WASHINGTON — A member of the House Homeland Security Committee said Sunday the al-Qaida affiliated group behind the deadly attack on an upscale shopping mall in Kenya recruited up to 50 people from Somali American communities in the U.S.
U.S. Rep. Pete King said that between 15 and 20 of the Somali Americans al-Shabab recruited remain active.
The New York Republican says the concern is that some may return and “use their abilities on the U.S.” King said he assumes the FBI and local law enforcement are looking at Somali American communities to make sure no follow up attacks are planned for the United States.
King told ABC’s “This Week” he was briefed on the Nairobi attack in which dozens were killed.

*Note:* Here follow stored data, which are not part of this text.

DFT results

Crystal	Space group	Case	Functional	Result	lab value
Cu₈Mg₁₆In₇TaSe₃₂	P1	-	r²SCAN+rVV10	formation energy per atom -0.93 eV atom⁻¹	-
ordered Ga₁.₉₃₇₅Al₀.₀₆₂₅O₃	R3	-	B3LYP	cell volume per atom 9.8 Å³/atom	-
FeSc₃O₆	R3̄	-	r2SCAN meta-GGA	cell volume per atom 11.5 Å³/atom	-
Ca2Pd2Ga	C2/c	-	r2SCAN meta-GGA	shear modulus 30 GPa; E-modulus 78 GPa	-
Na2ZnCl4	Pnma	-	G₀W₀@r²SCAN (with r²SCAN's spin-orbit coupling added)	minimum vertical band gap from one-shot GW with spin-orbit coupling 7.97 eV; calculated G0W0+SOC direct–fundamental gap difference 0.00 eV	-
Cd₃BeSe₄	I4̄2m	-	r²SCAN+rVV10	cell volume per atom 25.0 Å³/atom	-
ScNbNi₂Sn₂	I4̄2d	-	r²SCAN+rVV10	shear modulus 80 GPa; E-modulus 201 GPa	-
Ga2Al2GeO8	C2/m	-	HSE06 hybrid DFT	calculated band gap 4.97 eV	-
CsV₄S₈	C2	-	r2SCAN meta-GGA	formation energy per atom -1.18 eV atom⁻¹	-
NaTlO₂	R3̄m	-	r²SCAN+rVV10	net magnetic moment μ 0.00 μ_B/atom	-
BiZn₈Sc₁₅O₃₂	R3̄m	-	HSE06 hybrid DFT	net magnetic moment μ 0.00 μ_B/atom	-
ordered CuIn₀.₅Al₀.₅SeS	C2	-	r2SCAN meta-GGA	mass per unit volume 4.79 g/cc; E_compound − E_competing phases 46 meV/atom; cohesive energy 3.81 eV atom⁻¹	-
YAgSn	P-62m	(11-21) surface	r2SCAN meta-GGA	Ead of H using r²SCAN -0.83 eV; Ead of Cl using r²SCAN -2.90 eV; hydrogen adsorption energy minus chlorine adsorption energy with the r2SCAN meta-GGA functional 2.07 eV	-
Li5GeAs3	C2/m	no spin	r2SCAN meta-GGA	cell volume per atom 18.4 Å³/atom	-
Mo₂(PO₄)₃	P1	(110) surface	r²SCAN+U	surface energy 0.87 J m-2	-
RbLiCeO3	Cmcm	-	HSE06 hybrid DFT	calculated band gap 4.25 eV	-
Mg₂V₃O₉	Cc	-	r²SCAN+U	shear modulus 34 GPa; E-modulus 88 GPa	-
CaAs₂O₆	P3̄1m	-	r²SCAN+rVV10	formation energy per atom -2.00 eV atom⁻¹	-
LiNi₂Cu₃	Pmma	-	r²SCAN+rVV10	incompressibility 132 GPa	-
KSn2Br5	I4/mcm	-	r²SCAN+rVV10	formation energy per atom -1.14 eV atom⁻¹	-
ScTi₂PtN	I4/mcm	-	r2SCAN meta-GGA	calculated band gap 0.00 eV	-
Mg₄Hg₃In	Pmmm	-	r2SCAN meta-GGA	formation energy per atom -0.20 eV atom⁻¹	-
Ga₁₅OsSe₄₀	P1	-	r²SCAN+rVV10	calculated band gap 0.74 eV	-
InGaAsP	R3m	-	the study of doping limits (r²SCAN, against HSE06's band edges)	p-type doping limit relative to the valence band maximum -0.57 eV; n-type Fermi-level limit below EC -0.73 eV; minimum of the electron and hole doping limits -0.73 eV	-
Rh₃Pd	P4/mmm	-	r2SCAN meta-GGA	formation energy per atom 0.05 eV atom⁻¹	-
Zr3Pt3Sb4	I-43d	-	HSEsol	calculated band gap 1.12 eV	-
Nb3Be2B2	Immm	-	DFT (PBEsol)	formation energy per atom -0.58 eV atom⁻¹	-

He likened the incident to the 2011 terrorist attacks in Mumbai.
Meanwhile, Secretary of State John Kerry called Saturday’s assault “an enormous offense against everybody’s sense of right and wrong.”
Kerry, who is in New York for meetings at the United Nations, on Sunday described the attackers as “ruthless and completely reckless terrorists.”
He spoke Sunday with Somalia’s foreign minister and U.N. ambassador.
State Department spokeswoman Marie Harf said U.S. law enforcement, military and civilian personnel in Nairobi are providing advice and assistance to the Kenyan authorities.
She said five Americans were among the scores of people injured in the attack by Islamic extremists, but the U.S. has no reports of any American deaths.